One telltale sign of an aquatic eruption is a surfeit of pumice drifting to the surface. The porous rocks are buoyant because gas bubbles get trapped when scalding lava meets the water. When enough of these pockmarked rocks bob in tandem, they form unmoored islands. One of the biggest of these took shape in 2012, when a volcano called Havre, northeast of New Zealand, spit out a pumice raft measuring 150 square miles—roughly the size of the Isle of Wight.

The surface evidence pointed to a big event on the seafloor, and researchers wanted a closer look. “We knew it was a large-scale eruption, approximately equivalent to the biggest eruption we’ve seen on land in the 20th century,” said Rebecca Carey, a volcanologist at University of Tasmania, in a statement.

Exactly how submarine volcanoes operate, and how they differ from ones on land, remains a bit of a puzzle. It’s relatively unusual for scientists to visit an underwater site soon after eruption. So, in 2015, with support from the National Science Foundation, Carey and other researchers from the Woods Hole Oceanographic Institution, University of Tasmania, University of California Berkeley, and University of Otago in New Zealand boarded a research vessel and dispatched an autonomous underwater vehicle (AUV) and a robot named Jason over 2,000 feet down to map portions of the three-mile caldera and its crater.

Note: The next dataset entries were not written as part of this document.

In 1.684 3.974 -5.599
Zn 6.712 0.928 -5.481
Ge 3.188 1.004 -5.469
In -1.63 3.908 -5.455
In 4.998 3.949 -5.483
Zn 6.644 -4.97 -5.407
In 5.009 -1.861 -5.442
Zn 0.056 0.964 -5.397
N 4.83 1.839 -5.02
N 4.965 -3.95 -4.864
N -1.747 1.821 -4.912
N 3.308 -0.718 -4.81
N 1.724 1.934 -4.846
N -3.349 4.976 -4.765
Zn 3.346 -0.875 -2.713
In -1.662 1.887 -2.721
In 1.641 1.962 -2.681
N 0.013 0.764 -1.981

N in place of one In atom (Ge8In15N33Zn8, charge -2), loosely relaxed in r2SCAN:
64
Lattice="6.7436 5.8126 -5.4572 6.7436 -5.8126 -5.4572 -6.7436 5.8126 -5.4572" pbc="T T T"
Ge 6.837 4.8 -13.624
Zn 3.369 4.922 -13.636
N 8.369 3.855 -13.094
N 5.19 4.016 -13.074
N 3.5 6.8 -12.82
Ge 3.353 0.964 -10.984
Zn 0.006 0.892 -10.896
Zn 6.719 0.92 -10.886
Ge 10.141 0.972 -10.882
N 1.746 1.856 -10.906
In 5.036 3.898 -10.911
In 8.446 3.87 -10.928
Ge 3.42 6.789 -10.947
In 1.702 9.729 -10.927
In 1.703 3.927 -10.753
N 1.813 7.633 -10.387
N 4.897 1.832 -10.307
N 8.542 1.814 -10.317
N 3.413 5.084 -10.2
N 6.752 4.833 -10.075
N -0.018 4.934 -10.028
N 0.014 10.667 -10.037
In -1.676 7.729 -8.26
Zn 3.341 -0.973 -8.203
Ge 6.745 -0.941 -8.181
In 8.426 1.857 -8.158
Zn -3.343 4.835 -8.2
Ge 6.727 4.787 -8.203
In 1.693 7.601 -8.208
In 4.794 1.847 -8.143
In -1.391 1.859 -8.133
Ge 0.041 4.875 -8.142
Zn 3.376 4.92 -8.148
N 1.684 1.372 -7.865
N 5.158 -1.818 -7.605
N -1.53 3.942 -7.616
N 5.136 3.924 -7.624
N 8.326 3.943 -7.628
N 1.625 4.155 -7.607
N 8.325 -1.715 -7.54
N 6.627 0.817 -7.531
N -0.043 6.635 -7.47
N 0.482 0.785 -7.393
N -3.269 6.658 -7.403
N 2.875 0.87 -7.332
N 3.425 6.796 -7.294
Zn 6.718 0.919 -5.49
In -1.683 3.946 -5.464
In 1.687 3.893 -5.52
In 5.041 3.938 -5.462
In 5.07 -1.893 -5.426
Ge 3.225 0.972 -5.378
Zn 0.087 0.93 -5.323
N 4.889 1.83 -4.991
N -1.749 1.853 -4.909
N 4.989 -3.978 -4.831
N 3.355 -0.793 -4.769
N 3.37 5.045 -4.754
N -3.376 5.053 -4.766
N 1.761 1.895 -4.677
N 0.007 4.88 -4.594
In -1.647 1.902 -2.735
In 1.683 1.934 -2.44
N -0.048 0.692 -2.053

N in place of one In atom (Ge8In15N33Zn8, charge +3, atomic moments summing to 0.7 μB), loosely relaxed in r2SCAN:
64
Lattice="6.7436 5.8126 -5.4572 6.7436 -5.8126 -5.4572 -6.7436 5.8126 -5.4572" pbc="T T T"
Ge 6.86 4.758 -13.724
Zn 3.376 4.927 -13.626
N 8.38 3.927 -13.064
N 5.238 4.057 -13.089
N 3.474 6.78 -12.812
In 1.721 9.693 -10.99
Zn 6.749 0.92 -10.9
Ge 10.109 0.977 -10.899
In 5.073 3.941 -10.928
In 8.414 3.885 -10.89
Ge 3.395 6.78 -10.941
Ge 3.466 0.913 -10.805
In 1.665 4.002 -10.798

A remotely operated robot touches down on the seafloor to explore Havre.
A remotely operated robot touches down on the seafloor to explore Havre. Multidisciplinary Instrumentation in Support of Oceanography (MISO) Facility, ©Woods Hole Oceanographic Institution

In a new paper in the journal Science Advances, the researchers conclude that the evidence left behind on the ocean floor isn’t necessarily a good proxy for the magnitude of an undersea explosion. They determined that Havre spewed ash, lava domes, and seafloor lava flows, and was comparable to the 1980 eruption of Mount St. Helens, whose column unloaded ash across 11 states.

In the case of Havre, though, a lot of this physical evidence drifted away, and washed up on beaches. (Still, the stuff that did stay put is pretty remarkable: One researcher noted that the AUV’s reading showed such big bumps on the seafloor—some the size of vans—that he initially assumed the sonar was glitching.)

On land, eruptions of that magnitude can wreak a sizable toll on the surrounding ecosystem. When Mount St. Helens blew, the explosion uprooted trees in a “blowdown zone” reaching 143 square miles. Blankets of ash choked out plants and animals, and the scorched landscape was still rebounding three decades on. Carey told Newsweek that this research lays the groundwork for future investigations into the long ecological tail of underwater eruptions. There’s much more to learn about what happens when harsh conditions become even less hospitable.